-
Notifications
You must be signed in to change notification settings - Fork 23
File Structure and Debugging
The current file structure of a fully setup STACK instance looks as follows:
/stack
/app
/facebook
__init__.py
collect.py
facebook.py
insert.py
process.py
/static
...
/templates
...
/twitter
__init__.py
mongoBatchInsert.py
platform.ini
preprocess.py
ThreadedCollector.py
tweetprocessing.py
tweetstream.py (deprecated)
__init__.py
controller.py
decorators.py
forms.py
models.py
processes.py
tasks.py
views.py
/data
/[project-name]-[project-id]
/facebook
/archive
...
/error
...
/queue
...
/raw
...
/twitter
/archive
...
/insert_queue
...
/raw
...
/out
/[project-name]-[project-id]
/logs
...
/std
...
/pid
...
.gitignore
__main__.py
config.py
install
INSTALL.md
LICENSE
README.md
requirements.txt
run.py
run.wsgi
license.txt
The directories signaled with '...' include important log files that can be referenced by researchers. See below for details on each.
This directory simply contains the setup.py and command line wrapper script main.py.
Contains the Controller and DB wrappers that interface between the user on the command line and the backend processes that collect and process data. Learn more in Interacting w/ STACK.
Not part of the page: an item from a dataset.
First-principles data

At the PBEsol with ACBN0's U's level, KLaReTcO6 (C2/m) shows a calculated ACBN0 band gap of 0.52 eV.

The 'out' directory contains our, in, and error output text files. Since STACK processes run as daemons, any information 'printed' to the console will be logged here. You can review console outputs and error messages for collectors, processors, and inserter processes via these files.
Collector Outfile Naming Conventions:
[project_name]-[collector_name]-collector-[network]-[api]-in|out|err-[collector_id].txt
Ex.:
test-testcollector-collector-twitter-track-in-1234.txt
WHERE
- project_name - test
- collector_name - testcollector
- network - twitter
- api - track
- collector_id - 1234
_Processor/Inserter Outfile Naming Conventions:
[project_name]-processor|inserter-[network]-in|out|err-[project_id].txt
Ex.:
test-processor-twitter-out-1234.txt
WHERE
- project_name - test
- network - twitter
- project_id - 1234
This directory contains the scripts called by collectors, processors, and inserters for the Twitter module when scraping from the Streaming API.
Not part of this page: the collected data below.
1. Li3Mg(CO3)(PO4) [P-1, triclinic]: HSE06 hybrid DFT ΔHf -2.32 eV/atom
2. MoNi2ZnP3 [Pm, monoclinic]: r2SCAN+rVV10 ΔHf -0.46 eV/atom
3. Ta2Ir5Si [Pmm2]: r2SCAN meta-GGA ΔHf -0.70 eV/atom
4. Ge2VO6 [C2/c, monoclinic]: r2SCAN+U ΔHf -2.01 eV/atom
5. HfNb2O7 [C2/c, monoclinic]: r2SCAN meta-GGA ΔHf -3.15 eV/atom
6. BaPt5In2 [I4/mmm, tetragonal]: r2SCAN meta-GGA ΔHf -0.38 eV/atom
7. NbVMn4 [F-43m, cubic]: DFT (PBEsol) ΔHf -0.10 eV/atom
8. IrP2O5 [Cmcm, orthorhombic]: r2SCAN+rVV10 ΔHf -1.47 eV/atom
9. Li2C2O4·6H2O [P-1]: r2SCAN+rVV10 ΔHf -1.26 eV/atom
10. Rh2Al2Bi [P3m1]: r2SCAN+rVV10 ΔHf -0.89 eV/atom
11. NiGeWO6 [P2/c, monoclinic]: r2SCAN+U ΔHf -1.91 eV/atom
12. LaTaON2 [Imma, orthorhombic]: r2SCAN+rVV10 ΔHf -2.27 eV/atom
13. LaTiSbS6 [P-1, triclinic]: r2SCAN+rVV10 ΔHf -1.29 eV/atom
14. Li4TaV2Mo5N12 [P321, trigonal]: DFT (PBEsol) ΔHf -0.94 eV/atom
15. K4AgCuSiF12 [I41md, tetragonal]: r2SCAN+U+rVV10 ΔHf -2.78 eV/atom
16. Cu2ZnSnO4 [P2/c, monoclinic]: r2SCAN+rVV10 ΔHf -1.30 eV/atom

The 'logs' directory contains log files for all Twitter collection, processing, and insertion processes. The information contained here and naming conventions are very similar to the information logged in the '/stack/stack/out' directory detailed above.
Collector Outfile Naming Conventions:
[project_name]-[collector_name]-[api]-collector-log-[collector_id].log
Ex.:
test-testcollector-track-collector-log-1234.log
WHERE
- project_name - test
- collector_name - testcollector
- api - track
- collector_id - 1234
_Processor/Inserter Outfile Naming Conventions:
[project_name]-processor|inserter-log-[project_id].log
Ex.:
test-processor-log-1234.log
WHERE
- project_name - test
- project_id - 1234
These three directories store raw data files during collection, post collection, and prior to insertion. Each account and/or collector has their own unique directory. Thus, similar to the unique file naming conventions, there are unique directory naming conventions in place here as well (see below).
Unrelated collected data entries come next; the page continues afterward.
Simulation summary

LaSi5 (#71) by PBEsol -> calculated band gap 0.0 eV; vs observed: LaSi5 (C2/m): band gap = 0 eV (a metal, no gap)
ZnSnP2 (P-4m2), -1% biaxial strain in the (001) plane by PBEsol+SOC -> calculated band gap 0.5 eV; vs observed: unstrained ZnSnP2 (chalcopyrite, I-42d): band gap = 1.45 eV
Ba2CaB2Se4S2 (#2) by r2SCAN+rVV10 -> calculated band gap 2.2 eV
Hf2GeN4 (I-42d), -2.4% uniaxial strain along [001] by r2SCAN+D3(BJ)-ATM+SOC -> calculated band gap 2.0 eV
MoZr3Nb2N6 (#187), on the lattice of HfZr3Nb2N6 by r2SCAN+SOC -> calculated band gap 0.0 eV
Sr2ZrTiN4 (P4mm) by r2SCAN -> calculated band gap 1.3 eV
CsNa2InCl6 (#146) by PBEsol -> calculated band gap 3.5 eV
B4N2PAs (#156), at 3 GPa by HSE06 (remark: doubtful) -> calculated band gap 0.3 eV
Ge5SSe2Te2 (#160) by B3PW91 -> calculated band gap 0.9 eV
VPd (#51), +1.5% uniaxial strain along [100] by HSE12 -> calculated band gap 0.0 eV
rhombohedral BN, -1.5% biaxial strain in the (0001) plane by DD-RSH-CAM -> calculated band gap 6.6 eV; vs observed: unstrained BN (3-layer polytype, R3m): optical gap = 5.95 eV (8 K, micro-photoluminescence)
A15 Nb3Ge (Pm-3n), +3% uniaxial strain along [001] by HSE06 -> calculated band gap 0.0 eV; vs observed: unstrained Nb3Ge (A15, Pm-3n): band gap = 0 eV (a metal, no gap)
Pb2SrS3 (Immm) by r2SCAN -> calculated band gap 1.8 eV
VTiCN (#160) by HSE06 -> calculated band gap 0.0 eV
MoSeTe (#6) by optB88-vdW -> calculated band gap 0.9 eV
Cs2KRbCa4Sb4 (#107), -1.5% uniaxial strain along [100] by r2SCANh -> calculated band gap 2.4 eV
Ga5P4Sb (R3m) by HSE06 -> calculated band gap 0.6 eV
In4Al3PAs6 (#160) by GW (G0W0 from r2SCAN) -> calculated band gap 1.3 eV
CaZrIr2 (#123), -4.5% biaxial strain in the (001) plane, other dimensions held by r2SCAN+SOC -> calculated band gap 0.0 eV
CsRbZnSe (#216), on the lattice of CsRbZnTe by HSE06 -> calculated band gap 2.3 eV
Au2SiSe3 (#36), on the lattice of Au2SiS3 by SCAN+rVV10 -> calculated band gap 0.7 eV
Pb2Cd2SeTe3 (#6) by DD-r2SCANH -> calculated band gap 1.5 eV
TiIrBi (#216), at 2 GPa by HSE06 -> calculated band gap 1.5 eV
As3AlN3P (#156) by HSE06 -> calculated band gap 0.0 eV
NiCu2 (P-3m1), +0.75% uniaxial strain along [11-20] by PBEsol -> calculated band gap 0.0 eV
Cs2HfF6 (P-3m1) by HSE06 -> calculated band gap 9.6 eV
TlSe-type InGaTe2 (I4/mcm), +2% biaxial strain in the (110) plane by vdW-DF3-opt1 -> calculated band gap 0.0 eV
Zr3MnO (#221), -3% uniaxial strain along [110], other dimensions held by r2SCAN+rVV10 -> calculated band gap 0.0 eV
Sr2NCl (#166) by DD-RSH-CAM -> calculated band gap 3.8 eV
chalcopyrite LiInSe2 (I-42d) by HSE06 -> calculated band gap 2.6 eV; vs observed: LiInSe2 (Pna21): band gap = 2.83 eV (300 K, UV-vis-NIR transmission)
MgIn2 (#155) by HSE06 -> calculated band gap 0.0 eV
Mg2Cd3Se3Te2 (#160), -1.2% uniaxial strain along [0001] by PBEsol+D3(BJ) -> calculated band gap 0.5 eV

Stores all raw data files during the collection process. Once processed, these files are deleted and moved to the '/tweet_archive' directory.
Directory Naming Convention:
/raw_tweets_[project_id]
Ex.:
/raw_tweets_1234
Raw Tweet File Naming Convention:
[yyyymmdd]-[hour]-[collector_name]-[project_id]-[collector_id]-tweets_out.json
Ex.:
20150101-15-test-1234-4567-tweets_out.json
WHERE
- date - 1/1/2014
- hour - 3 PM (15h)
- collector_name - test
- project_id - 1234
- collector_id - 4567
The '/tweet_archive' directory contains raw data files that have been processed. These files are stored permanently, even after insertion. In turn, the '/insert_queue' directory contains files only when waiting to be inserted; they are deleted upon insertion. The naming conventions for both are the same.
Directory Naming Convention:
/tweet_archive_[project_id]
OR
/insert_queue_[project_id]
Processed Tweet File Naming Convention:
[yyyymmdd]-[hour]-[collector_name]-[project_id]-[collector_id]-tweets_out_processed.json
Ex.:
20150101-15-test-1234-4567-tweets_out_processed.json
WHERE
- date - 1/1/2014
- hour - 3 PM (15h)
- collector_name - test
- project_id - 1234
- collector_id - 4567
These two directories are used to store any tweets that could not be processed ('/error_tweets') or inserted into the MongoDB data storage database ('/error_inserted_tweets').
Error File Naming Convention:
error_tweet-[project_name]-[project_id].txt
OR
error_inserted_tweet-[project_name]-[project_id].txt
Ex.:
error_tweet-test-1234.txt
WHERE
- project_name - test
- project_id - 1234
Many types of errors can occur when collecting social data, whether it be with an API connection or during processing and insertion. Below we have detailed the errors we have encountered and how our application handles them, in addition to how how to debug each.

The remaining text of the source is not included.